Saturday, April 21, 2012

Mission possible 2



WALKING is an exercise in shedding.

For two days, while waiting inside the Vhire to bring me to Cebu City, I watched the same man walk by, balancing a banana trunk on his shoulder.

I presume he was bringing this home to feed pigs he was raising. If I try to imagine his figure now, I cannot exactly describe how he looked, where his bolo was, whether the trunk rested on his left or right shoulder.

I just thought, looking at him, how naturally man and burden blended. He was not dragging his feet; he didn’t hurry. He looked as I said he did: a man on his way home to feed the pigs.

I thought of the man while walking to work on my second week. It’s an hour’s walk, which I’ve since shortened to 49 minutes. It takes me about the same time to walk in the early morning and in the evening.

Every time, I reach my destination. Every time, I imagine taking out a pedometer and checking the distance traveled and counting the rewards for health and environment. Each time I don’t think my face expresses the look glimpsed on the face of the man carrying home a banana trunk.

At first, I considered excuses. The morning sun made my sweat pour. At the end of the day, more folks were out on the sidewalks.
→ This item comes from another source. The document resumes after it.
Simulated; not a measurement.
{"reaction": "ZrCl4 + BH3 → ZrHCl3 + BH2Cl", "what": "Exchange of ligands in the gas: Cl on Zr changes places with H on the B of BH3.", "about": "One reaction of two uncharged molecules in the gas. The first is a precursor for atomic layer or chemical vapour deposition, a fragment of one or the product of its earlier exchanges, and the other a co-reactant, etchant, by-product or radical that it may meet. Such reactions run where doses overlap, and are only analogues of those on a surface. The reaction was listed by rule, so the same pair may react faster in another way, and its molecules may never have been made. Each is taken as a monomer, though some, such as BH3 and many of Al's, dimerise. Formulas show which atoms are joined, and no multiple bonds.", "method": {"program": "PySCF 2.15.1, in Gaussian basis sets with density fitting. Elements beyond Kr have scalar-relativistic core potentials, and lighter ones no relativity.", "search": "The learned potential OrbMol-v2 searched each molecule's shapes, conformers and spins. It sought the path from random guesses with the bonds half made, and by drawing the free molecules together, and followed each saddle down on both sides. Isomers of one complex are taken to interconvert freely.", "structures": "The lowest few forms of each molecule and the lowest path's saddles were relaxed in ωB97X-D3(BJ), in def2-TZVP with def2-SVP on C and H. So were that path's intermediates, and the reactants' complex and the deepest one where the potential binds them by over 34 kJ/mol, in one whole spin. That functional also gave the harmonic vibrations (by finite differences), the dipoles, the Hirshfeld charges and the Mayer bond orders.", "energies": "Single points on those structures in def2-TZVPD, with no counterpoise correction. ωB97M-V is the main method, and each molecule has the spin that is lowest in it. Open shells are unrestricted, and so is a singlet saddle or d complex where ωB97X-D3(BJ) finds that lower. Those states were tested for stability only in that functional, from which the others start. r²SCAN has no exact exchange, and usually puts barriers too low. Spin–orbit coupling is left out, but for the levels of free O, OH and halogen atoms, which are from separate first-order PBE0 runs in our DFT code.", "CCSD(T)": "On restricted Hartree–Fock orbitals with a frozen core, in def2-TZVPP, plus MP2's change on going to def2-QZVPP. It isn't extrapolated to a complete basis. Transition metals' outer s and p shells, and the d shells of Ga to Br and In to I, are correlated in these valence bases with no counterpoise correction, which overbinds their saddles and complexes (by 9 to 26 kJ/mol, or 16 to 39%, in three tests in MP2).", "thermal_terms": "Ideal gases at 1 bar, of rigid rotors with unscaled harmonic vibrations, each in one conformer. The entropy of modes under about 100 cm⁻¹ is damped by Grimme's formula. All the methods share these terms.", "rates": "Transition-state theory from the free reactants over each saddle, with Eckart's tunnelling. That is in series with their meeting, as hard spheres 5 Å across, and with the products' parting, by detailed balance with such a meeting (or for a single product, with its falling apart at kT/h). They're forward rates, in the limit of high pressure, with any complex in a steady state. An error of 10 kJ/mol changes one eightfold at 300 °C. The shared entropies' error can be tenfold too, and isn't in the spread."}, "known_errors": ["Against measurements on small molecules, ωB97M-V missed three of our five marks. Its reaction enthalpies are off by 7 kJ/mol on average (8%) in 27 cases with no transition metal, which passed, and by 20 (24%) in 14 with one, which missed. Its 16 rates of abstraction are off threefold on average, which passed. Its 12 other rates are off twentyfold, and their changes between like cases by 106%, which missed. The worst are its only two of transition metals: Ti(NMe2)4 with NH3 is ten million times too slow, for no known reason, and Fe(CO)4 with H2, which changes spin, 20,000 times too fast. Its 20 activation energies are off by 7 kJ/mol (42%), which missed. In that order CCSD(T), which lacks that Ti case, is off by 6%, 16%, elevenfold, eightfold and 21%. Four more cases have no calculated rate. Nearly all the rates are of silanes and germanes, and none is of Mo, W, Ru, Rh or Ir, nor of an exchange between centres, a silylation, an addition to an oxo or a transfer of O.", "In 47 random cases with a rate, most of them small, a separate search from other random starts gave one over ten times higher in 1 (2%), by 300,000 times, and over ten times lower in 2."], "molecules": {"ZrCl4": {"spin": "singlet", "reacting_bonds": ["Zr–Cl 2.31 Å, order 1.12"], "charges_e": ["Zr +0.63"], "dipole_D": 0.01, "symmetry_number": 12}, "BH3": {"spin": "singlet", "reacting_bonds": ["B–H 1.20 Å, order 0.98"], "charges_e": ["B +0.18"], "dipole_D": 0.0, "symmetry_number": 6}, "ZrHCl3": {"spin": "singlet", "reacting_bonds": ["Zr–H 1.82 Å, order 0.98"], "charges_e": ["Zr +0.64"], "dipole_D": 0.07, "symmetry_number": 3}, "BH2Cl": {"spin": "singlet", "reacting_bonds": ["B–Cl 1.74 Å, order 1.32"], "charges_e": ["B +0.17"], "dipole_D": 0.64, "symmetry_number": 2}}, "reaction_enthalpy_at_298_K_kJ_mol": {"ωB97M-V": 95.9, "PW6B95-D3(BJ)": 99.3, "PBE0-D3(BJ)": 98.3, "r²SCAN-D4": 103.7, "CCSD(T)": 104.1, "range": "8.2 kJ/mol, 8% of their mean size", "signs": "agree"}, "of_which_zero_point_kJ_mol": -0.6, "reaction_entropy_at_298_K_J_mol_K": 28.0, "ωB97M-V_reaction_free_energy_at_1_bar_kJ_mol": {"100 °C": 85.2, "200 °C": 82.2, "300 °C": 79.1, "400 °C": 76.0}, "paths": [{"whole_spin": "singlet", "tries": 64, "path": "The lowest found. A lower one may exist.", "stages": [{"no_barrier": "On the potential the free reactants can fall together into an intermediate with both the old and the new bonds with no barrier. ωB97X-D3(BJ) single points at 23 places on that approach, from +1 to -95 kJ/mol over those molecules in their lowest spins, show none over 4 kJ/mol, though one between two of them wouldn't show, and that functional and basis tend to bind more than ωB97M-V does."}, {"no_barrier": "On the potential the free products can fall together into an intermediate with both the old and the new bonds with no barrier. ωB97X-D3(BJ) single points at 24 places on that approach, from +0 to -210 kJ/mol over those molecules in their lowest spins, show none over 4 kJ/mol, though one between two of them wouldn't show, and that functional and basis tend to bind more than ωB97M-V does."}], "lowest_complexes_found": [{"what": "an intermediate with both the old and the new bonds", "enthalpy_over_the_free_reactants_at_298_K_kJ_mol": {"ωB97M-V": -73.0, "PW6B95-D3(BJ)": -82.8, "PBE0-D3(BJ)": -87.0, "r²SCAN-D4": -80.0, "range": "14.0 kJ/mol, 17% of their mean size", "signs": "agree"}, "entropy_at_298_K_J_mol_K": -137.2, "parting": ["Zr–Cl 2.56 Å, order 0.51", "B–H 1.24 Å, order 0.74"], "forming": ["Zr–H 2.17 Å, order 0.22", "B–Cl 1.93 Å, order 0.81"], "other_bonds_between_the_two": ["Zr–B 2.41 Å, order 0.36", "Zr–H 2.17 Å, order 0.22"], "charge_on_the_first_reactants_atoms_e": 0.1}]}], "rates": {"no_saddle": "The methods enter only by the reaction's free energy, so their agreement says nothing of the rate's error.", "°C": [100, 200, 300, 400], "log10_rate_constant_cm3_per_molecule_and_s": {"ωB97M-V": [-21.4, -18.5, -16.6, -15.2], "PW6B95-D3(BJ)": [-21.9, -18.8, -16.9, -15.5], "PBE0-D3(BJ)": [-21.7, -18.7, -16.8, -15.4], "r²SCAN-D4": [-22.5, -19.3, -17.3, -15.8], "CCSD(T)": [-22.5, -19.4, -17.3, -15.9], "range": [1.1, 0.9, 0.7, 0.7]}, "ωB97M-V_log10_chance_per_collision": [-12.2, -9.3, -7.4, -6.1], "ωB97M-V_limited_at_300_°C_by": "the products' parting, so this is only a ceiling, and the need to line up can make the real rate far lower"}, "run_times": ["search over shapes, conformers and spins, with the learned potential OrbMol-v2, 4 runs (4 to 5 atoms): 12 to 15 s each on 4 vCPUs (AMD EPYC, Intel Xeon).", "ωB97X-D3(BJ) relaxations and vibrations, and single points in four functionals, in PySCF, 2 runs (5 atoms): 91 to 164 s each on 8 vCPUs (AMD EPYC).", "ωB97X-D3(BJ) relaxations and vibrations, and single points in four functionals, in PySCF, 2 runs (4 atoms): 14 to 18 s each on 4 vCPUs (AMD EPYC).", "search for a reaction's path, with the learned potential OrbMol-v2 (9 atoms): 145 s on 16 vCPUs (AMD EPYC).", "ωB97X-D3(BJ) single points along a path, in PySCF, 2 runs (9 atoms): 286 to 287 s each on 8 vCPUs (AMD EPYC).", "ωB97X-D3(BJ) relaxation of a complex, its vibrations, and single points in four functionals, in PySCF (9 atoms): 602 s on 8 vCPUs (AMD EPYC).", "CCSD(T) in a triple-zeta basis, and MP2 in that and a quadruple-zeta one, in PySCF, 2 runs (5 atoms): 118 to 273 s each on 8 vCPUs (AMD EPYC).", "CCSD(T) in a triple-zeta basis, and MP2 in that and a quadruple-zeta one, in PySCF, 2 runs (4 atoms): 5 to 42 s each on 4 vCPUs (AMD EPYC)."]}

On the fifth day, I realized walking is far from solitary and cleansing.

Just as contact with the outdoors makes me more aware of the subtleties of pleasure created by grass or gravel, sheltering canopies or naked sky, spending time on the streets made me realize there’s a pyramid of users enjoying their rights on the streets.

Ranked first is everything with wheels. Or perhaps that should be rephrased: anything consuming petrol rules the road. Petrol and roads were invented to enable us to travel far distances in record time.

That means, those of us who regard being in a certain place at a certain time as less valuable than getting there have to accept our place in the periphery. It’s not just about following road regulations and street signs to stay on the right side of law and civilization. It’s about staying alive.

The half-raised head of a dog, frozen in the violence of a road kill, remains a parody of street survival, gazing with sightless bloodied sockets at vehicles whizzing around it. The animal in death attracted more consideration from the “kings of the road” than when it still enjoyed its short, interrupted life.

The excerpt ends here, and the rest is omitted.